The second post is making sense in stressing that stat is not math. (Or rather, as it should have been stated, it is not only math.) And that (non-statistician) mathematicians should get some preliminary training or exposure to real data when teaching statistics courses. I can certainly remember a few of my (French) stat teachers who had never approached data in their whole life! However, the comment that “foundation of stat is in empirical science and in learning from observed data, not in math” seems to go overboard. As it echoes in negative the complaint from the math teacher that intro statistics courses were “a hodgepodge of recipes” with no mathematical backbone. My feeling there is that, while we certainly do not need measure theory for the earliest statistics courses (Riemann integration is good enough for my second and third year students), we have to anchor statistical techniques into a mathematical bed to avoid them looking as a bag of tricks. I remember after my first (mathematical) statistics course on being puzzled by the lack of direction and/or the multiplicity, when compared with a standard math course. I was missing the decision-theoretic part that was to come later! Had I been exposed to a non-mathematical intro stat course, I do not think I would have persevered in this field! (And I would have moved to differential geometry instead…)

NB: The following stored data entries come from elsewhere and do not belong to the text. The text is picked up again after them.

Relaxed point defects in Ba4Ta2O9 (P63/m)

Each is one defect in a periodic cell, named by the atoms that it adds and removes. Nearby atoms may have rearranged, and its site needn't be the most stable one. Unless it was free, the lattice is the bulk crystal's, which may come from another functional.

One interstitial Mn atom (Ba24MnO54Ta12, net moment 3 μB), relaxed in r2SCAN with the lattice free:
91
Lattice="-0.0063 -10.5551 -0.0547 9.1873 -5.2721 -0.0225 0.0085 0.0871 16.5379" pbc="T T T"
O 6.625 -12.547 1.474
O 1.425 -9.185 1.636
O 4.285 -9.967 1.661
O 3.529 -7.154 1.716
O 7.348 -4.813 1.703
O 4.521 -4.001 1.657
O 7.657 -9.313 1.844
O 1.318 -4.66 1.941
O 0.494 -1.867 1.941
Ba 3.132 -12.328 2.051
Ba 9.181 -12.252 2.072
Ba 6.14 -7.095 2.151
Ta 3.051 -8.806 2.517
Ta 6.167 -3.554 2.477
Ta 0.048 -3.51 2.776
O 7.559 -13.575 3.908
O 4.961 -13.05 3.878
O 2.778 -10.326 3.964
O 4.52 -8.279 4.049
O 1.903 -7.793 4.005
Ba 3.114 -5.308 3.989
Ba 9.188 -5.283 4.04
O 5.82 -5.044 4.021
Ba 6.097 -10.523 4.121
O 8.884 -10.322 4.231
O 8.061 -7.748 4.172
O 1.449 -3.125 4.364
Ta 3.071 -8.771 5.511
Ta 6.051 -3.468 5.467
Ba 9.122 -12.495 5.818
Ta 9.095 -8.852 5.756
Ba 2.98 -12.234 5.956
Ba 6.083 -6.935 5.995
O 6.4 -12.358 6.218
O 4.276 -9.958 6.337
O 1.45 -9.397 6.281
O 4.413 -3.956 6.279
O 7.337 -9.126 6.361
O 3.409 -7.143 6.403
O 7.322 -4.569 6.366
O 0.395 -1.989 6.667
O 0.768 -4.888 6.939
Ba 9.155 -15.689 8.193
Ba 6.074 -10.513 8.18
Ba 3.195 -5.177 8.237
Mn 0.137 -5.715 8.627
O 1.616 -6.51 9.839
O 4.722 -11.758 10.048
O 1.848 -11.095 9.996
O 7.923 -11.055 9.968
O 5.663 -8.562 9.991
O 7.708 -6.452 9.993
O 4.892 -5.732 10.089
O 2.728 -3.332 10.111
O 8.775 -13.994 10.196
Ba 3.041 -8.708 10.449
Ba 6.143 -13.982 10.508
Ba 0.046 -3.262 10.511
Ta 3.091 -12.223 10.877
Ta 0.013 -7.008 10.892
Ta 6.11 -6.955 10.872
Ba 6.143 -10.451 12.324
O 7.294 -7.947 12.337
O 0.316 -5.437 12.317
O 7.701 -12.708 12.401
O 3.387 -10.703 12.357
Ba 0.015 -10.434 12.393
O 1.25 -7.947 12.364
O 4.668 -7.426 12.376
O 6.444 -5.42 12.406
Ba 3.083 -5.172 12.368
O 1.63 -2.16 12.428
O 4.254 -2.68 12.461
Ta 0.022 -6.94 13.841
Ta 3.093 -12.206 13.871
Ta 6.144 -6.915 13.864
Ba 3.089 -8.679 14.298
Ba 0.029 -3.433 14.262
Ba 6.16 -13.951 14.353
O 8.827 -13.854 14.688
O 4.713 -11.753 14.739
O 1.881 -11.002 14.691
O 8.031 -11.02 14.7
O 5.727 -8.579 14.673
O 1.657 -6.45 14.673
O 7.79 -6.51 14.714
O 4.943 -5.754 14.749
O 2.627 -3.261 14.798
Ba 6.186 -10.408 16.461
Ba 3.048 -5.199 16.492
Ba 0.047 0.039 16.523
Relaxed structures from a DFT study of Si on C's site in C (Fd-3m)

They can include metastable forms and reference structures, such as a clean host or a free molecule. Learned potentials proposed many of the starting structures, and made any amorphous part.

A periodic cell (C127Si), relaxed in r2SCAN:
128
Lattice="7.1195 -7.1195 0 7.1195 0 7.1195 0 -7.1195 7.1195" pbc="T T T"
C 4.878 -3.987 1.332
C 3.132 -2.241 1.332
C 6.574 -5.683 1.434
C 1.436 -0.545 1.435
C 3.997 -4.893 2.226
C 2.225 -3.12 2.226
C 7.576 -8.483 2.254
C 5.754 -6.662 2.253
C 6.675 -7.564 3.122
C 4.879 -5.787 3.131
C 8.455 -5.784 3.122
C 3.114 -4.005 3.113
C 6.678 -3.988 3.13
C 1.333 -2.241 3.13
C 4.896 -2.223 3.113
C 3.132 -0.442 3.13
C 7.566 -10.234 4.004
C 5.783 -8.454 4.006
C 9.345 -8.455 4.01
C 4.003 -6.671 4.004
C 7.563 -6.674 4.008
C 2.225 -4.893 3.998
C 5.782 -4.893 4.01
C 4.003 -3.114 4.004
C 6.675 -9.343 4.895
C 4.896 -7.564 4.894
C 8.455 -7.564 4.897
C 3.131 -5.786 4.878
C 6.675 -5.784 4.896
C 10.234 -5.784 4.895
C 1.333 -3.988 4.877
C 4.896 -4.005 4.894
C 8.455 -4.005 4.894
C 3.114 -2.224 4.894
C 6.677 -2.241 4.878
C 4.879 -0.442 4.877
C 7.575 -11.984 5.754
C 5.783 -10.232 5.784
C 9.345 -10.228 5.782
C 4.006 -8.454 5.783
C 7.563 -8.453 5.785
C 11.117 -8.455 5.782
C 2.253 -6.662 5.754
C 5.784 -6.674 5.785
C 9.342 -6.674 5.785
C 4.01 -4.892 5.782
C 7.563 -4.895 5.785
C 5.781 -3.12 5.782
C 1.436 -5.683 6.573
C 6.574 -0.545 6.573
C 6.675 -11.116 6.674
C 4.896 -9.343 6.674
C 8.455 -9.341 6.673
C 3.123 -7.564 6.674
C 6.675 -7.564 6.674
C 10.232 -7.564 6.673
C 4.898 -5.784 6.673
C 8.454 -5.784 6.674
C 12.006 -5.784 6.673
C 3.131 -3.988 6.676
C 6.675 -4.007 6.673
C 10.234 -4.005 6.674
C 4.879 -2.241 6.676
C 8.455 -2.232 6.674
Si 7.562 -13.793 7.564
C 5.753 -11.983 7.574
C 9.373 -11.984 7.551
C 4.004 -10.234 7.566
C 7.563 -10.229 7.564
C 11.123 -10.234 7.561
C 2.254 -8.484 7.576
C 5.784 -8.453 7.563
C 9.342 -8.453 7.564
C 12.873 -8.484 7.552
C 4.008 -6.674 7.564
C 7.563 -6.674 7.563
C 11.118 -6.674 7.564
C 5.784 -4.895 7.564
C 9.342 -4.895 7.563
C 7.563 -3.119 7.564
C 8.454 -11.116 8.453
C 6.675 -9.341 8.454
C 10.234 -9.343 8.453
C 4.898 -7.564 8.454
C 8.454 -7.564 8.453
C 12.007 -7.564 8.454
C 3.123 -5.784 8.454
C 6.675 -5.784 8.453
C 10.232 -5.784 8.454
C 4.896 -4.005 8.453
C 8.455 -4.007 8.454
C 6.675 -2.232 8.454
C 11.125 -12.013 9.344
C 5.782 -10.228 9.345
C 9.343 -10.231 9.343
C 12.903 -10.236 9.344
C 4.009 -8.456 9.345
C 7.564 -8.453 9.343
C 11.12 -8.454 9.343
C 5.784 -6.673 9.342
C 9.342 -6.675 9.343
C 7.563 -4.895 9.342
C 9.373 -13.806 9.373
C 7.551 -11.984 9.374
C 10.234 -11.124 10.233
C 8.455 -9.343 10.233
C 12.015 -9.344 10.233
C 6.674 -7.564 10.23
C 10.234 -7.564 10.233
C 4.896 -5.784 10.233
C 8.455 -5.784 10.23
C 6.675 -4.005 10.233
C 11.123 -13.796 11.124
C 9.344 -12.013 11.126
C 12.903 -12.013 11.121
C 7.561 -10.234 11.123
C 11.123 -10.234 11.123
C 5.782 -8.456 11.117
C 9.343 -8.454 11.121
C 7.563 -6.674 11.118
C 12.015 -11.124 12.013
C 10.235 -9.344 12.013
C 8.454 -7.564 12.005
C 6.675 -5.784 12.005
C 12.873 -13.805 12.873
C 11.121 -12.013 12.903
C 9.343 -10.236 12.903
C 7.551 -8.484 12.873

A periodic cell (C279Si), relaxed in r2SCAN:
280
Lattice="0 -7.1195 10.6792 -7.1195 -10.6792 0 10.6792 0 -7.1195" pbc="T T T"
Si 4.004 -10.234 -6.674
C 9.312 -1.368 -6.687
C 4.895 -7.555 -5.784
C 6.676 -5.781 -5.784
C 8.452 -4.007 -5.784
C 8.445 -0.446 -5.784
C 3.012 -9.241 -5.683
C 2.192 -10.222 -4.862
C 3.992 -8.421 -4.862
C 5.785 -6.671 -4.894
C 7.564 -4.894 -4.893
C 5.782 -3.115 -4.894
C 9.344 -3.118 -4.894
C 7.561 -1.336 -4.894
C 3.114 -11.125 -3.996
C 1.312 -9.344 -3.982
C 4.895 -9.343 -3.995
C 6.674 -7.564 -4.005
C 3.114 -7.541 -3.982
C 4.895 -5.779 -4.002
C 6.675 -4.003 -4.005
C 4.893 -2.225 -4.004
C 8.455 -2.224 -4.005
C 6.672 -0.445 -4.003
C 2.224 -12.014 -3.111
C 0.434 -10.233 -3.103
C 4.005 -10.234 -3.11
C 5.785 -8.453 -3.112
C 2.221 -8.45 -3.104
C 0.444 -6.673 -3.113
C 4.003 -6.663 -3.103
C 7.564 -6.675 -3.116
C 2.225 -4.893 -3.114
C 5.785 -4.892 -3.114
C 4.005 -3.114 -3.114
C 7.565 -3.114 -3.116
C 5.785 -1.337 -3.115
C 3.114 -12.906 -2.222
C -2.221 -11.125 -2.227
C 1.332 -11.125 -2.22
C 4.895 -11.124 -2.221
C -0.449 -9.344 -2.219
C 3.114 -9.343 -2.22
C 1.333 -7.562 -2.22
C 4.894 -7.561 -2.222
C -0.444 -5.784 -2.224
C 3.115 -5.779 -2.219
C 6.673 -5.784 -2.226
C 1.336 -4.007 -2.227
C 4.895 -4.003 -2.224
C 8.454 -4.004 -2.226
C 3.115 -2.224 -2.224
C 6.676 -2.225 -2.225
C 2.224 -13.794 -1.335
C 0.445 -12.015 -1.332
C 4.005 -12.012 -1.336
C -1.335 -10.234 -1.333
C 2.223 -10.234 -1.333
C 5.785 -10.233 -1.334
C -3.105 -8.45 -1.338
C 0.444 -8.453 -1.331
C 4.003 -8.453 -1.333
C 7.564 -8.454 -1.337
C -1.332 -6.673 -1.335
C 2.224 -6.672 -1.331
C 5.783 -6.674 -1.336
C 0.447 -4.896 -1.335
C 4.005 -4.893 -1.333
C 7.564 -4.894 -1.338
C 2.226 -3.117 -1.335
C 5.788 -3.115 -1.335
C 4.009 -1.336 -1.335
C 6.669 -7.564 -0.45
C 8.452 -5.784 -0.45
C 3.114 -14.682 -0.448
C 1.335 -12.904 -0.444
C 4.894 -12.898 -0.45
C -3.995 -11.125 -0.445
C -0.445 -11.124 -0.443
C 3.114 -11.122 -0.445
C -2.221 -9.343 -0.444
C 1.335 -9.343 -0.443
C 4.892 -9.344 -0.445
C -0.444 -7.564 -0.443
C 3.114 -7.564 -0.443
C -3.982 -7.542 -0.445
C -2.219 -5.78 -0.445
C 1.335 -5.784 -0.443
C 4.894 -5.785 -0.445
C -0.444 -4.008 -0.445
C 3.118 -4.008 -0.444
C 6.676 -4.005 -0.446
C 1.336 -2.234 -0.445
C 4.9 -2.227 -0.445
C 0.446 -13.795 0.445
C 4.006 -13.782 0.434
C -1.332 -12.015 0.446
C 2.224 -12.012 0.444
C 5.785 -12.012 0.444
C -3.11 -10.234 0.446
C 0.445 -10.234 0.446
C 4.003 -10.233 0.445
C -1.333 -8.453 0.447
C 2.224 -8.454 0.446
C 5.781 -8.455 0.443
C -4.862 -8.421 0.433
C -3.103 -6.663 0.444
C 0.446 -6.675 0.447
C 4.005 -6.675 0.445
C 7.553 -6.676 0.433
C -1.333 -4.894 0.445
C 2.227 -4.897 0.447
C 5.786 -4.897 0.445
C 9.344 -4.894 0.441
C 0.446 -3.12 0.445
C 4.017 -3.126 0.446
C 2.259 -1.368 0.458
C 1.336 -14.684 1.335
C -3.981 -12.927 1.336
C -0.443 -12.904 1.335
C 3.113 -12.899 1.332
C -2.22 -11.125 1.336
C 1.335 -11.123 1.335
C 4.893 -11.123 1.334
C -3.995 -9.343 1.336
C -0.444 -9.344 1.336
C 3.113 -9.344 1.335
C 6.669 -9.346 1.332
C -2.22 -7.561 1.336
C 1.335 -7.565 1.337
C 4.893 -7.565 1.334
C 8.432 -7.565 1.311
C -0.443 -5.784 1.335
C 3.115 -5.786 1.336
C 6.672 -5.785 1.332
C 10.233 -5.784 1.325
C 1.336 -4.009 1.336
C 4.9 -4.01 1.335
C -0.446 -2.234 1.336
C -5.682 -11.227 1.438
C 4.017 -15.541 2.192
C -1.333 -13.795 2.224
C 2.224 -13.79 2.224
C -3.104 -12.018 2.229
C 0.445 -12.012 2.224
C 4.003 -12.012 2.223
C -1.333 -10.234 2.226
C 2.225 -10.234 2.225
C 5.781 -10.235 2.224
C -3.111 -8.453 2.226
C 0.445 -8.455 2.225
C 4.004 -8.455 2.224
C 7.554 -8.459 2.22
C -1.332 -6.674 2.226
C 2.226 -6.676 2.226
C 5.783 -6.676 2.223
C 9.311 -6.687 2.191
C 0.446 -4.897 2.227
C 4.007 -4.899 2.226
C 7.562 -4.894 2.223
C 2.23 -3.126 2.229
C -6.661 -12.048 2.258
C -4.861 -10.246 2.258
C 1.325 -16.463 3.114
C -0.447 -14.682 3.114
C 3.114 -14.674 3.114
C -5.784 -12.927 3.138
C -2.221 -12.906 3.117
C 1.332 -12.9 3.114
C 4.894 -12.9 3.114
C -3.982 -11.124 3.138
C -0.444 -11.123 3.115
C 3.114 -11.123 3.115
C 6.669 -11.128 3.115
C 8.431 -9.367 3.114
C -2.221 -9.343 3.117
C 1.336 -9.343 3.114
C 4.893 -9.345 3.114
C -0.443 -7.564 3.115
C 3.115 -7.566 3.115
C 6.67 -7.566 3.113
C -2.225 -5.786 3.115
C 1.336 -5.786 3.115
C 4.895 -5.787 3.115
C -0.445 -4.009 3.118
C 3.118 -4.01 3.117
C -1.336 -15.574 4.003
C 2.192 -15.541 4.016
C -3.113 -13.796 4.006
C 0.434 -13.783 4.006
C 4.004 -13.789 4.005
C -4.89 -12.018 4.015
C -1.334 -12.012 4.006
C 2.224 -12.012 4.004
C 5.782 -12.014 4.004
C -3.103 -10.235 4.016
C 0.446 -10.233 4.004
C 4.004 -10.234 4.004
C 7.553 -10.245 4.003
C -1.333 -8.454 4.005
C 2.225 -8.455 4.005
C 5.783 -8.456 4.004
C 0.446 -6.675 4.004
C 4.004 -6.676 4.004
C 7.56 -6.675 4.004
C -1.335 -4.897 4.005
C 2.226 -4.898 4.006
C 0.446 -3.127 4.016
C -0.449 -16.463 4.894
C -2.225 -14.685 4.894
C 1.312 -14.661 4.895
C -4.002 -12.906 4.898
C -0.45 -12.899 4.894
C 3.114 -12.899 4.895
C -2.22 -11.124 4.9
C 1.335 -11.123 4.893
C 4.893 -11.124 4.895
C -4.003 -9.343 4.897
C -0.443 -9.344 4.893
C 3.115 -9.344 4.893
C 6.67 -9.347 4.895
C -2.225 -7.564 4.893
C 1.335 -7.565 4.894
C 4.895 -7.565 4.893
C -0.445 -5.786 4.895
C 3.116 -5.786 4.894
C 1.335 -4.011 4.899
C -3.113 -15.574 5.782
C 0.435 -15.57 5.788
C -4.893 -13.794 5.785
C -1.337 -13.793 5.785
C 2.221 -13.783 5.788
C -3.114 -12.014 5.787
C 0.444 -12.014 5.783
C 4.004 -12.012 5.786
C -1.333 -10.235 5.784
C 2.226 -10.234 5.783
C 0.446 -8.456 5.782
C 4.006 -8.455 5.782
C -1.336 -6.675 5.782
C 2.227 -6.676 5.783
C 5.785 -6.675 5.783
C 0.446 -4.897 5.785
C -2.22 -16.464 6.669
C -4.002 -14.682 6.671
C -0.448 -14.682 6.677
C -2.224 -12.904 6.674
C 1.333 -12.901 6.677
C -4.006 -11.124 6.674
C -0.444 -11.129 6.67
C 3.115 -11.122 6.675
C -2.227 -9.346 6.671
C 1.336 -9.347 6.67
C -0.445 -7.566 6.67
C 3.118 -7.566 6.67
C 1.336 -5.785 6.671
C -3.103 -17.353 7.553
C -4.89 -15.57 7.555
C -1.335 -15.573 7.565
C -3.113 -13.793 7.563
C -1.335 -12.016 7.564
C -3.116 -10.235 7.563
C 0.444 -10.245 7.553
C -1.338 -8.459 7.554
C 2.226 -8.456 7.561
C 0.445 -6.675 7.559
C -3.982 -16.464 8.432
C -5.785 -14.661 8.431
C -0.445 -9.367 8.432
C 1.336 -7.565 8.444
C -2.222 -14.682 8.453
C -4.003 -12.901 8.452
C -2.227 -11.127 8.452
C -4.861 -17.342 9.312
C -4.891 -13.784 9.34
C -3.115 -12.014 9.343
C -1.338 -10.244 9.34
C 0.433 -8.487 9.311
C -5.682 -16.361 10.132
C -0.547 -7.667 10.132

A periodic cell (C127Si), relaxed in HSE06:
128
Lattice="7.1195 -7.1195 0 7.1195 0 7.1195 0 -7.1195 7.1195" pbc="T T T"
C 4.878 -3.987 1.331
C 3.132 -2.241 1.333
C 6.567 -5.677 1.443
C 1.444 -0.553 1.443
C 3.998 -4.892 2.226
C 2.225 -3.12 2.226
C 7.574 -8.485 2.254
C 5.752 -6.664 2.256
C 6.676 -7.564 3.122
C 4.878 -5.786 3.131
C 8.454 -5.784 3.121
C 3.115 -4.005 3.113
C 6.677 -3.987 3.131
C 1.333 -2.241 3.13
C 4.896 -2.224 3.113
C 3.132 -0.443 3.131
C 7.565 -10.234 4.004
C 5.783 -8.454 4.006
C 9.345 -8.456 4.01
C 4.004 -6.673 4.003
C 7.563 -6.673 4.009
C 2.225 -4.892 3.998
C 5.781 -4.892 4.01
C 4.004 -3.114 4.004
C 6.676 -9.343 4.894
C 4.896 -7.564 4.895
C 8.455 -7.565 4.896
C 3.132 -5.786 4.876
C 6.674 -5.783 4.897
C 10.234 -5.785 4.894
C 1.333 -3.987 4.877
C 4.896 -4.005 4.895
C 8.455 -4.005 4.895
C 3.115 -2.224 4.895
C 6.677 -2.241 4.876
C 4.878 -0.442 4.877
C 7.574 -11.983 5.753
C 5.783 -10.23 5.783
C 9.344 -10.228 5.782
C 4.006 -8.454 5.784
C 7.563 -8.453 5.785
C 11.117 -8.456 5.782
C 2.255 -6.662 5.752
C 5.784 -6.674 5.785
C 9.342 -6.674 5.785
C 4.008 -4.893 5.782
C 7.564 -4.895 5.785
C 5.781 -3.119 5.781
C 1.444 -5.676 6.565
C 6.567 -0.553 6.565
C 6.674 -11.116 6.673
C 4.896 -9.343 6.674
C 8.455 -9.341 6.674
C 3.123 -7.564 6.673
C 6.676 -7.564 6.674
C 10.232 -7.564 6.673
C 4.898 -5.783 6.673
C 8.455 -5.784 6.674
C 12.007 -5.783 6.674
C 3.133 -3.987 6.675
C 6.674 -4.007 6.673
C 10.235 -4.005 6.674
C 4.878 -2.242 6.676
C 8.455 -2.232 6.673
Si 7.563 -13.794 7.563
C 5.753 -11.983 7.575
C 9.375 -11.982 7.551
C 4.003 -10.233 7.566
C 7.563 -10.23 7.564
C 11.122 -10.233 7.563
C 2.255 -8.485 7.575
C 5.784 -8.453 7.564
C 9.342 -8.453 7.564
C 12.871 -8.486 7.553
C 4.008 -6.674 7.563
C 7.563 -6.674 7.564
C 11.118 -6.674 7.563
C 5.785 -4.896 7.564
C 9.342 -4.895 7.564
C 7.563 -3.119 7.563
C 8.456 -11.116 8.453
C 6.674 -9.342 8.453
C 10.234 -9.342 8.454
C 4.897 -7.564 8.454
C 8.455 -7.564 8.453
C 12.007 -7.564 8.453
C 3.123 -5.784 8.453
C 6.675 -5.785 8.454
C 10.233 -5.783 8.453
C 4.896 -4.005 8.453
C 8.455 -4.007 8.454
C 6.675 -2.233 8.453
C 11.125 -12.013 9.343
C 5.781 -10.228 9.345
C 9.343 -10.231 9.344
C 12.903 -10.236 9.343
C 4.01 -8.456 9.346
C 7.563 -8.453 9.342
C 11.121 -8.454 9.344
C 5.784 -6.674 9.343
C 9.342 -6.674 9.342
C 7.563 -4.895 9.343
C 9.374 -13.805 9.375
C 7.552 -11.981 9.375
C 10.235 -11.124 10.233
C 8.455 -9.343 10.232
C 12.015 -9.344 10.233
C 6.675 -7.564 10.231
C 10.233 -7.564 10.232
C 4.896 -5.784 10.232
C 8.455 -5.784 10.231
C 6.675 -4.005 10.233
C 11.123 -13.795 11.123
C 9.342 -12.014 11.126
C 12.903 -12.013 11.121
C 7.562 -10.234 11.123
C 11.123 -10.234 11.124
C 5.781 -8.455 11.117
C 9.343 -8.454 11.121
C 7.563 -6.674 11.119
C 12.015 -11.124 12.014
C 10.235 -9.344 12.014
C 8.455 -7.564 12.005
C 6.675 -5.784 12.006
C 12.871 -13.804 12.872
C 11.12 -12.014 12.903
C 9.343 -10.236 12.904
C 7.552 -8.485 12.871

A periodic cell (C127Si), relaxed in DD-RSH-CAM:
128
Lattice="7.1195 -7.1195 0 7.1195 0 7.1195 0 -7.1195 7.1195" pbc="T T T"
C 4.878 -3.987 1.33
C 3.132 -2.24 1.333
C 6.568 -5.678 1.442
C 1.443 -0.552 1.442
C 3.998 -4.892 2.226
C 2.225 -3.12 2.226
C 7.574 -8.485 2.254
C 5.752 -6.664 2.256
C 6.676 -7.564 3.122
C 4.878 -5.786 3.131
C 8.454 -5.784 3.121
C 3.115 -4.005 3.113
C 6.677 -3.987 3.131
C 1.333 -2.241 3.13
C 4.896 -2.224 3.113
C 3.132 -0.443 3.131
C 7.566 -10.234 4.004
C 5.783 -8.454 4.006
C 9.345 -8.456 4.01
C 4.003 -6.673 4.003
C 7.563 -6.673 4.009
C 2.225 -4.892 3.998
C 5.781 -4.892 4.009
C 4.003 -3.114 4.004
C 6.676 -9.343 4.894
C 4.896 -7.564 4.895
C 8.455 -7.565 4.896
C 3.132 -5.787 4.876
C 6.674 -5.783 4.897
C 10.234 -5.785 4.894
C 1.333 -3.988 4.877
C 4.896 -4.005 4.895
C 8.455 -4.005 4.895
C 3.115 -2.224 4.895
C 6.678 -2.241 4.876
C 4.878 -0.442 4.877
C 7.575 -11.983 5.753
C 5.783 -10.231 5.783
C 9.344 -10.228 5.782
C 4.006 -8.454 5.784
C 7.563 -8.453 5.785
C 11.118 -8.456 5.782
C 2.255 -6.662 5.752
C 5.784 -6.674 5.785
C 9.342 -6.674 5.785
C 4.008 -4.893 5.782
C 7.563 -4.895 5.785
C 5.782 -3.119 5.782
C 1.444 -5.677 6.566
C 6.568 -0.552 6.566
C 6.674 -11.116 6.673
C 4.896 -9.344 6.674
C 8.455 -9.341 6.674
C 3.123 -7.564 6.674
C 6.676 -7.564 6.674
C 10.232 -7.564 6.673
C 4.898 -5.783 6.673
C 8.455 -5.784 6.674
C 12.007 -5.784 6.674
C 3.133 -3.987 6.676
C 6.674 -4.007 6.673
C 10.235 -4.005 6.674
C 4.878 -2.242 6.676
C 8.454 -2.231 6.674
Si 7.563 -13.794 7.563
C 5.753 -11.983 7.575
C 9.375 -11.982 7.551
C 4.002 -10.233 7.566
C 7.563 -10.23 7.564
C 11.122 -10.233 7.562
C 2.255 -8.485 7.576
C 5.784 -8.453 7.563
C 9.342 -8.453 7.564
C 12.871 -8.485 7.553
C 4.008 -6.674 7.563
C 7.563 -6.674 7.564
C 11.118 -6.674 7.563
C 5.785 -4.896 7.564
C 9.342 -4.895 7.564
C 7.563 -3.119 7.563
C 8.455 -11.116 8.453
C 6.675 -9.341 8.453
C 10.234 -9.343 8.454
C 4.898 -7.564 8.453
C 8.455 -7.564 8.453
C 12.007 -7.564 8.453
C 3.123 -5.784 8.453
C 6.675 -5.785 8.454
C 10.233 -5.783 8.453
C 4.896 -4.005 8.453
C 8.455 -4.007 8.454
C 6.675 -2.232 8.453
C 11.125 -12.014 9.343
C 5.781 -10.229 9.345
C 9.343 -10.231 9.344
C 12.903 -10.236 9.343
C 4.009 -8.455 9.346
C 7.563 -8.453 9.342
C 11.121 -8.453 9.344
C 5.784 -6.674 9.343
C 9.342 -6.674 9.342
C 7.563 -4.895 9.343
C 9.374 -13.805 9.374
C 7.551 -11.981 9.375
C 10.235 -11.124 10.233
C 8.455 -9.343 10.232
C 12.015 -9.344 10.233
C 6.675 -7.564 10.231
C 10.233 -7.564 10.232
C 4.896 -5.784 10.232
C 8.455 -5.784 10.231
C 6.675 -4.005 10.233
C 11.123 -13.796 11.123
C 9.342 -12.014 11.125
C 12.903 -12.014 11.121
C 7.562 -10.234 11.123
C 11.123 -10.234 11.124
C 5.781 -8.455 11.118
C 9.343 -8.454 11.121
C 7.563 -6.674 11.119
C 12.015 -11.124 12.014
C 10.235 -9.344 12.014
C 8.455 -7.564 12.005
C 6.675 -5.784 12.006
C 12.871 -13.804 12.872
C 11.12 -12.014 12.903
C 9.343 -10.236 12.904
C 7.551 -8.485 12.871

4 Responses to “teachin’ (math?) stat…”

1. I think it is hard to draw clear conclusions without knowing the type of students that make up your audience. I teach part of a course that targets mostly non-math people, so drowning the concepts in math would not be a very useful exercise. Of course if you are a highly-motivated, mathematically-aware student you would struggle to find the course interesting, even when I provide additional material for those students.

I don’t like the idea of providing just recipes, although many students that can see they will use stats in their dissertations want to have some recipes. Emphasizing the concepts with example applications seem to make most sense to students.

2. Natesh Pillai Says:

Differential geometry? Really?

• Really!

3. Dan Simpson Says:

I did a non-mathematical intro stats course. I became a numerical analyst.

Most of the people I know who did that course who became researchers in stats actually did something else and sort of “fell into” statistics almost by accident (be it through needing more classes and accidentally taking a fun stats course, or by job opportunity).

I became a statistician because my functional analysis (at the time) wasn’t up to developing mesh-free methods for systems of reaction-diffusion equations and statistics seemed like a nice excuse to compute matrix functions.

I had to re-learn all of the content of the intro course, which, for my purposes was completely useless.

That being said, it’s a question of target audience. At least where I did my study (QUT), the 101 stats course is a large “service teaching” course not strictly aimed at mathematicians. I am told that those who were never likely to become a research statistician quite like the “recipe-based” approach.